The role of solute polarity on methanol–silica interfacial solvation: a molecular dynamics study

The solvation structure and dynamics of small organic molecules at the methanol–silica interface are important for understanding the reaction dynamics in heterogeneous catalysis as well as the transport mechanisms in liquid chromatography. The role of solute polarity in interfacial solvation at the methanol–silica interface has been investigated via umbrella sampling molecular dynamics (MD) simulations and 1,3-propanediol and n-pentane were selected as representative species of polar and apolar solutes. Free energy calculations reveal that it took a similar free energy cost to transfer both solute molecules from the interface to the bulk, despite the huge difference in their polarities.
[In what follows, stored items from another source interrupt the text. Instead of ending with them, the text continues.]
With OFR2, we obtain for MgZrPdZn (space group No. 216) a formation enthalpy of -0.5 eV per atom.
Calculations on Ga4AlP2As3 (space group No. 160) with r2SCAN yield a calculated electronic band gap of 1.5 eV.
With HSE06, we obtain for Ge3S4Se2 (space group No. 156) a calculated electronic band gap of 0.7 eV.
Calculations on Ba2ZrNbO6 (space group No. 225) with LAK yield a density of states within about 0.2 eV of the Fermi energy of 0.227 states/eV per atom.
As measured, MgZnO2 (alloy, P63mc) has a band gap of 4.5 eV (film). With r2SCAN, we obtain for MgZnO2 (space group No. 65) ((001) in-plane biaxial strain of -0.75%) a calculated minimum vertical band gap of 2.583 eV.
With r2SCAN+SOC, we obtain for InAl3P2Sb2 (space group No. 8) ((001) in-plane biaxial strain of +2%) an atomic volume of 26 A^3/atom.
Calculations on CaTl2I4 (space group C2/m) with GW (G0W0 from r2SCAN) yield a calculated minimum vertical band gap of 4.334 eV.
Calculations on Ga7AlSe8 (space group No. 156) with LDA yield an electron effective mass of 0.12 m_0.
Calculations on KHSe (space group No. 160) with r2SCAN (remark: without LO-TO splitting) yield a highest Γ-point phonon frequency of 2376 cm-1.
Calculations on CdMg2Zn2STe4 (space group No. 8) with HSE06 yield a calculated electronic band gap of 2.2 eV.
Calculations on AgGaBr4 (space group No. 5) with r2SCAN+D4 yield an ω_max(Γ) of the simulation cell of 278.3 cm-1.
Calculations on V4TiO8 (space group No. 12) with r2SCAN (remark: not the ground state) yield an atomic volume of 11 A^3/atom.
Calculations on NiCuSb2 (space group P-3m1) (-1% biaxial strain in the (11-20) plane) with CHGNet 0.3.0 (machine-learned potential) yield an elastic strain energy of 0.657 meV/atom and a mean in-plane stress σ_∥ (positive = tensile) of -0.556 GPa.
With PET-OMAD-S (machine-learned potential), we obtain for AlTe (space group No. 225) (+1.5% strain along [001], no Poisson relaxation) a lowest Γ-point phonon frequency excluding acoustic modes (imaginary reported as negative) of 128.0 cm-1.
Calculations on CsO2F2 (space group No. 12) with AM05 (remark: doubtful: the average over energy may be far from the value at the Fermi level itself, and can even change the other way) yield a density of states within about 0.2 eV of the Fermi energy of 1.088 states/eV per atom.
Experimentally, BaS3 (P21212) has a volume of 24.16 Å³/atom (diffraction). Calculations on BaS3 (space group No. 41) with PBEsol+D3(BJ) yield an atomic volume of 26 A^3/atom.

Computed values

initially clean Si(111)-(2×2) adatom–rest-atom surface after adsorption of 15.6 H atoms per nm², removal of one surface atom as SiH4(g), periodic surface cell, 1.53 nm² in area | rev-vdW-DF2//r2SCAN+rVV10 (remark: not checked against measurements; a rebuilt layer, which a real surface needn't reach; an upper bound) | ΔE_rem (minimum over sites found, any ligands supplied by the surface) 0.77 eV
Formula	Space group	Case	Method	Result
LiNbO3-type MgTiO₃	R3c, #161	-0.5% [0001] uniaxial strain	SCAN	energy relative to the unstrained cell 0.218 meV/atom; uniaxial stress, positive in tension -1.280 GPa
MgZn₂In₂Se₆	P1, #1	biaxially strained by +2% in the (100) plane	r2SCAN	energy relative to the unstrained cell 4.558 meV/atom; mean in-plane stress, positive in tension 1.355 GPa
chalcopyrite ZnGeAs₂	I-42d, #122	biaxially strained by +2.4% in the (001) plane	PBEsol	energy relative to the unstrained cell 7.963 meV/atom; mean in-plane stress, positive in tension 2.297 GPa
Cd₅Se₃Te₂	Imm2, #44	biaxially strained by -1.6% in the (010) plane	r2SCAN	energy relative to the unstrained cell 3.538 meV/atom; mean in-plane stress, positive in tension -1.132 GPa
DFT results

S1 Ta6 Te3 (Amm2, #38) by SevenNet-l3i5 (machine-learned potential) (remark: doubtful: it includes the strain energy of another functional's geometry) → E_mix (ref. Ta3Te2 and Ta3S2, both I4/mmm) -2.834 meV atom⁻¹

The 1,3-propendiol molecule can penetrate the adsorbed methanol layer and form hydrogen bonds with the silica surface with its backbone perpendicular to the silica surface, resulting in a significant slowdown of translational and rotational dynamics. Further analysis of solvent density and solute orientations suggest that at the minimum of the adsorption free energy curve, the 1,3-propanediol molecule is in a desolvated state, while n-pentane is in a solvated state. The collective effect of solute concentration has also been studied by unbiased MD simulations, and the free energy barriers of transferring the solute molecule from the interface to bulk, as well as the parallel diffusion coefficients at the interface, show a non-monotonic dependence on solute concentration, which can be related to the crowded environment in the interfacial layers.